The reason the Supreme Court has not given the right to own guns to the people is that, to date, the 2nd Amen. has always been held by the court to be a collective right of the people, a right given to each state. Like the 3rd Amen. Admittedly, the wording of the 2nd. Amen. could be clearer. If it were this would have been hashed out a long time ago. It seems the trouble with interpreting the 2nd Amen. as an individual right has to do with its preamble "A well regulated Militia, being necessary to the security of a free state.." Militias are not the same as me or you owning guns. Militias back then required certain responsibilities of their members, such as attendance at "musters." We have nothing like this in America today, but the Swiss model of militias are close to what our founders understanding of "militia" meant. The "security of a free state" part gives problems because it implies the right to own guns is granted for the benefit of the state, not individuals. The argument goes that if the Founding Fathers intended for individuals to own guns, they would have said so, but they didn't. They knew how to use words, they were the best, brightest and most edcuated people in America at that time.
"Bearing" arms meant, in 1789, carrying arms, as one would do at a militia muster. "Keeping" arms meant just that, keeping or owning them. The 2 words are not synonomous. The Founders (or so the prevailing wisdom of constituional scholars holds) did not put extraneous verbiage in the Constitution, every word has a meaning and no word is unneeded.
The case before the Court right now, McDonald v. Chicago (or something similar, I'm going by memory) will determine if the 2nd Amen. gets incorporated to apply to the states. As I said before, its a coin-toss. The Heller decision was very narrowly drawn. S.C. justices are hesitant to overturn precedent (stare-decisis, it is called, and the doctrine is there to give continuity to the law.) and all previous S.C. cases have said the 2nd Amen. was a right granted to the states, not indiviuals. The reason the court has taken the case (and the S.C. doesn't have to take very many cases, they do so to clarify the law when they grant cert.) is because there is a split among jurisdictions. This means, in this instance, that two Circuits (appellate court division, right above the federal district courts) have conflicting opinions as to the 2nd Amen. One circuit (again, I'm going from memory so I'm not sure which but I believe it is the one covering D.C.) holds that the 2nd Amen. applies to individuals, whereas another holds that it does not. In order to have a continuity of law the S.C. will make the final ruling on the subject. We can't very well have the Const. mean one thing here and something else in a different part of the country. Lower (District) courts are bound by the precedent established by their appellate (Circuit) court, so in order to get every court on the same page, the S.C. will rule on the case.

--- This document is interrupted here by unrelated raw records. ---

# Bound pairs of defects: Cs5K5Rb6Tl5Au6Cl18F9, polymorph F1

The nominal charges in Cs5K5Rb6Tl5Au6Cl18F9 are Cs +1, K +1, Rb +1, Tl +1, Au +1, Cl -1 and F -1.

Defects of opposite charge attract, and two antisites that undo each other can sit side by side. So the cheapest neutral exchanges or pairs of vacancies were put in one cell and relaxed, the first on its chosen site and the second on the nearest site of its kind. A vacancy near its own interstitial wasn't tried. Such a pair may heal, but where it doesn't it can be much cheaper than the two apart. Such a cell is neutral, but its dipole still meets its images. That is taken away as for two point charges, of the size that the two have when apart, in the static permittivity, and half of it joins the error bar, taken at their nominal charges if those are larger.

The supercell of 108 atoms, the settings of VASP's r²SCAN+rVV10, the formation energy and the crystal's chemical potentials are those of the native point defects. There the perfect cell's energy was −2055.0550 eV, and HSE06's band edges gave E_v = −1.148 eV and a gap of 4.00 eV.

## The Cs-on-Rb antisite with the Rb-on-Cs antisite

The two sites are 3.94 Å apart in the perfect crystal. VASP printed this energy after each step of the relaxation, in eV, and then these last iterations.

```
   1 F= -.20549603E+04 E0= -.20549603E+04  d E =-.320012E-26
   1 F= -.20550446E+04 E0= -.20550446E+04  d E =-.205504E+04
   2 F= -.20550621E+04 E0= -.20550621E+04  d E =-.205506E+04
   3 F= -.20550702E+04 E0= -.20550702E+04  d E =-.205507E+04
   4 F= -.20550732E+04 E0= -.20550732E+04  d E =-.205507E+04
   5 F= -.20550723E+04 E0= -.20550723E+04  d E =-.205507E+04
   6 F= -.20550771E+04 E0= -.20550771E+04  d E =-.205508E+04
   7 F= -.20550750E+04 E0= -.20550750E+04  d E =-.205508E+04
   8 F= -.20550779E+04 E0= -.20550779E+04  d E =-.205508E+04
   1 F= -.20550782E+04 E0= -.20550782E+04  d E =-.176135E-19
   1 F= -.20549376E+04 E0= -.20549376E+04  d E =-.867297E-27
   1 F= -.20550773E+04 E0= -.20550773E+04  d E =-.161074E-18

       N       E                     dE             d eps       ncg     rms          rms(c)
...
DAV:   9    -0.205508265920E+04    0.53910E-02   -0.29655E-02  1048   0.351E-01    0.347E-01
DAV:  10    -0.205507960040E+04    0.30588E-02   -0.84170E-03  1072   0.256E-01    0.237E-01
DAV:  11    -0.205507760934E+04    0.19911E-02   -0.12433E-02  1136   0.327E-01    0.155E-01
DAV:  12    -0.205507763065E+04   -0.21316E-04   -0.58873E-03   984   0.148E-01    0.146E-01
DAV:  13    -0.205507737576E+04    0.25489E-03   -0.12463E-03   784   0.702E-02    0.100E-01
DAV:  14    -0.205507726396E+04    0.11181E-03   -0.68008E-04   656   0.525E-02
   1 F= -.20550773E+04 E0= -.20550773E+04  d E =-.161074E-18

  free  energy   TOTEN  =     -2055.07726396 eV
  energy  without entropy=    -2055.07726396  energy(sigma->0) =    -2055.07726396
```

With the other k-point the same atoms gave this.

```
   1 F= -.20550765E+04 E0= -.20550765E+04  d E =-.302582E-16
```

Among the native defects, the two relaxed states gave these values.

| State | E_defect − E_perfect (eV) | Far atoms' constant (V) | E_corr (eV) | E_f against the pure elements, at E_F = 0 (eV) |
|---|---|---|---|---|
| Cs-on-Rb antisite at 0 | −11.070 | 0.000 | 0.000 | −0.14 |
| Rb-on-Cs antisite at 0 | 11.038 | 0.000 | 0.000 | 0.11 |

The pair's cell lies −2055.0773 − (−2055.0550) = −0.022 eV from the perfect one, and its largest force ended at 0.036 eV/Å. The relaxation and the second sampling of k took 34 min of wall time on 16 CPU cores. Far apart the two are cheapest at charges 0 and 0, where they cost (−11.070) + (0.000) + (11.038) + (0.000) = −0.031 eV, counting each one's difference and its correction. Their binding energy is −0.031 − (−0.022) = −0.01 ± 0.01 eV, where a positive value means that they attract. The error bar covers the k-points, the corrections and the three relaxations, and leaves out strain between images and the functional. An exchange adds and removes nothing, so the pair costs −0.02 eV under any conditions.

## The K-on-Rb antisite with the Rb-on-K antisite

The two sites are 4.66 Å apart in the perfect crystal. VASP printed this energy after each step of the relaxation, in eV, and then these last iterations.

```
   1 F= -.20548597E+04 E0= -.20548597E+04  d E =-.889019E-28
   1 F= -.20549873E+04 E0= -.20549873E+04  d E =-.205499E+04
   2 F= -.20550096E+04 E0= -.20550096E+04  d E =-.205501E+04
   3 F= -.20550159E+04 E0= -.20550159E+04  d E =-.205502E+04
   4 F= -.20550197E+04 E0= -.20550197E+04  d E =-.205502E+04
   5 F= -.20550219E+04 E0= -.20550219E+04  d E =-.205502E+04
   6 F= -.20550232E+04 E0= -.20550232E+04  d E =-.205502E+04
   7 F= -.20550270E+04 E0= -.20550270E+04  d E =-.205503E+04
   8 F= -.20550235E+04 E0= -.20550235E+04  d E =-.205502E+04
   9 F= -.20550284E+04 E0= -.20550284E+04  d E =-.205503E+04
   1 F= -.20550294E+04 E0= -.20550294E+04  d E =-.169887E-15
   1 F= -.20549464E+04 E0= -.20549464E+04  d E =-.439859E-11
   1 F= -.20550288E+04 E0= -.20550288E+04  d E =-.490136E-17

       N       E                     dE             d eps       ncg     rms          rms(c)
...
DAV:   9    -0.205503392354E+04    0.42095E-02   -0.31324E-02  1040   0.376E-01    0.334E-01
DAV:  10    -0.205503036614E+04    0.35574E-02   -0.76638E-03  1264   0.320E-01    0.183E-01
DAV:  11    -0.205502949078E+04    0.87537E-03   -0.13182E-02  1112   0.291E-01    0.185E-01
DAV:  12    -0.205502918706E+04    0.30371E-03   -0.26562E-03   920   0.891E-02    0.145E-01
DAV:  13    -0.205502884500E+04    0.34207E-03   -0.16600E-03   712   0.831E-02    0.482E-02
DAV:  14    -0.205502884120E+04    0.37947E-05   -0.12235E-03   720   0.794E-02
   1 F= -.20550288E+04 E0= -.20550288E+04  d E =-.490136E-17

  free  energy   TOTEN  =     -2055.02884120 eV
  energy  without entropy=    -2055.02884120  energy(sigma->0) =    -2055.02884120
```

With the other k-point the same atoms gave this.

```
   1 F= -.20550287E+04 E0= -.20550287E+04  d E =-.199275E-13
```

Among the native defects, the two relaxed states gave these values.

| State | E_defect − E_perfect (eV) | Far atoms' constant (V) | E_corr (eV) | E_f against the pure elements, at E_F = 0 (eV) |
|---|---|---|---|---|
| K-on-Rb antisite at 0 | 7.888 | 0.000 | 0.000 | −0.04 |
| Rb-on-K antisite at 0 | −7.871 | 0.000 | 0.000 | 0.06 |

The pair's cell lies −2055.0288 − (−2055.0550) = 0.026 eV from the perfect one, and its largest force ended at 0.042 eV/Å. The relaxation and the second sampling of k took 64 min of wall time on 16 CPU cores. Far apart the two are cheapest at charges 0 and 0, where they cost (7.888) + (0.000) + (−7.871) + (0.000) = 0.017 eV, counting each one's difference and its correction. Their binding energy is 0.017 − (0.026) = −0.01 ± 0.01 eV, where a positive value means that they attract. The error bar covers the k-points, the corrections and the three relaxations, and leaves out strain between images and the functional. An exchange adds and removes nothing, so the pair costs 0.03 eV under any conditions.

## The Rb-on-Tl antisite with the Tl-on-Rb antisite

The two sites are 3.76 Å apart in the perfect crystal. VASP printed this energy after each step of the relaxation, in eV, and then these last iterations.

```
   1 F= -.20546542E+04 E0= -.20546542E+04  d E =-.138868E-35
   1 F= -.20549171E+04 E0= -.20549171E+04  d E =-.205492E+04
   2 F= -.20549655E+04 E0= -.20549655E+04  d E =-.205497E+04
   3 F= -.20549948E+04 E0= -.20549948E+04  d E =-.205499E+04
   4 F= -.20550106E+04 E0= -.20550106E+04  d E =-.205501E+04
   5 F= -.20550231E+04 E0= -.20550231E+04  d E =-.205502E+04
   6 F= -.20550294E+04 E0= -.20550294E+04  d E =-.205503E+04
   7 F= -.20550336E+04 E0= -.20550336E+04  d E =-.205503E+04
   1 F= -.20550360E+04 E0= -.20550360E+04  d E =-.712136E-26
   1 F= -.20549582E+04 E0= -.20549582E+04  d E =-.204563E-13
   1 F= -.20550373E+04 E0= -.20550373E+04  d E =-.369167E-26

       N       E                     dE             d eps       ncg     rms          rms(c)
...
DAV:  10    -0.205503948350E+04    0.62652E-02   -0.16389E-02  1176   0.421E-01    0.264E-01
DAV:  11    -0.205503827226E+04    0.12112E-02   -0.17378E-02   984   0.291E-01    0.265E-01
DAV:  12    -0.205503786963E+04    0.40263E-03   -0.34143E-03   952   0.106E-01    0.214E-01
DAV:  13    -0.205503743393E+04    0.43570E-03   -0.11662E-03   792   0.825E-02    0.136E-01
DAV:  14    -0.205503724190E+04    0.19202E-03   -0.30620E-03   928   0.144E-01    0.991E-02
DAV:  15    -0.205503726178E+04   -0.19872E-04   -0.11932E-03   760   0.521E-02
   1 F= -.20550373E+04 E0= -.20550373E+04  d E =-.369167E-26

  free  energy   TOTEN  =     -2055.03726178 eV
  energy  without entropy=    -2055.03726178  energy(sigma->0) =    -2055.03726178
```

With the other k-point the same atoms gave this.

```
   1 F= -.20550368E+04 E0= -.20550368E+04  d E =-.440867E-12
```

Among the native defects, the two relaxed states gave these values.

| State | E_defect − E_perfect (eV) | Far atoms' constant (V) | E_corr (eV) | E_f against the pure elements, at E_F = 0 (eV) |
|---|---|---|---|---|
| Rb-on-Tl antisite at 0 | 37.329 | 0.000 | 0.000 | −1.85 |
| Tl-on-Rb antisite at 0 | −37.253 | 0.000 | 0.000 | 1.92 |

The pair's cell lies −2055.0373 − (−2055.0550) = 0.018 eV from the perfect one, and its largest force ended at 0.031 eV/Å. The relaxation and the second sampling of k took 64 min of wall time on 16 CPU cores. Far apart the two are cheapest at charges 0 and 0, where they cost (37.329) + (0.000) + (−37.253) + (0.000) = 0.076 eV, counting each one's difference and its correction. Their binding energy is 0.076 − (0.018) = 0.06 ± 0.01 eV, where a positive value means that they attract. The error bar covers the k-points, the corrections and the three relaxations, and leaves out strain between images and the functional. An exchange adds and removes nothing, so the pair costs 0.02 eV under any conditions.

Each neutral pair's formation energy with its two defects far apart, and with the second on the nearest site of its kind to the first one's chosen site, which needn't be the closest pair in the crystal. The difference is their binding energy. A subscript is the site.

One arrangement of each pair was tried: the first defect on its chosen site, and the second on the nearest to that, which needn't be its own best. Another may bind more strongly.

Again, keep your fingers crossed and pray for an "activist" court. This is something that conservatives dearly hate, but it is our only chance at getting the 2nd Amen. incorporated. Thomas and Scalia have no problem throwing out precedent, they'll be with us. As much as Scalia propounds to hate judicail activism, he has no problem engaging in it himself, and this won't be te first time for him. Ditto for Thomas. Roberts and Alito are likely votes for us too, Alito moreso than Roberts, but I think (hope) both will be with us. The vote to go after is Kennedey's, he's the swing vote on the Court now.
O.k., I've prattled on for too long once again. I really need to work on brevity.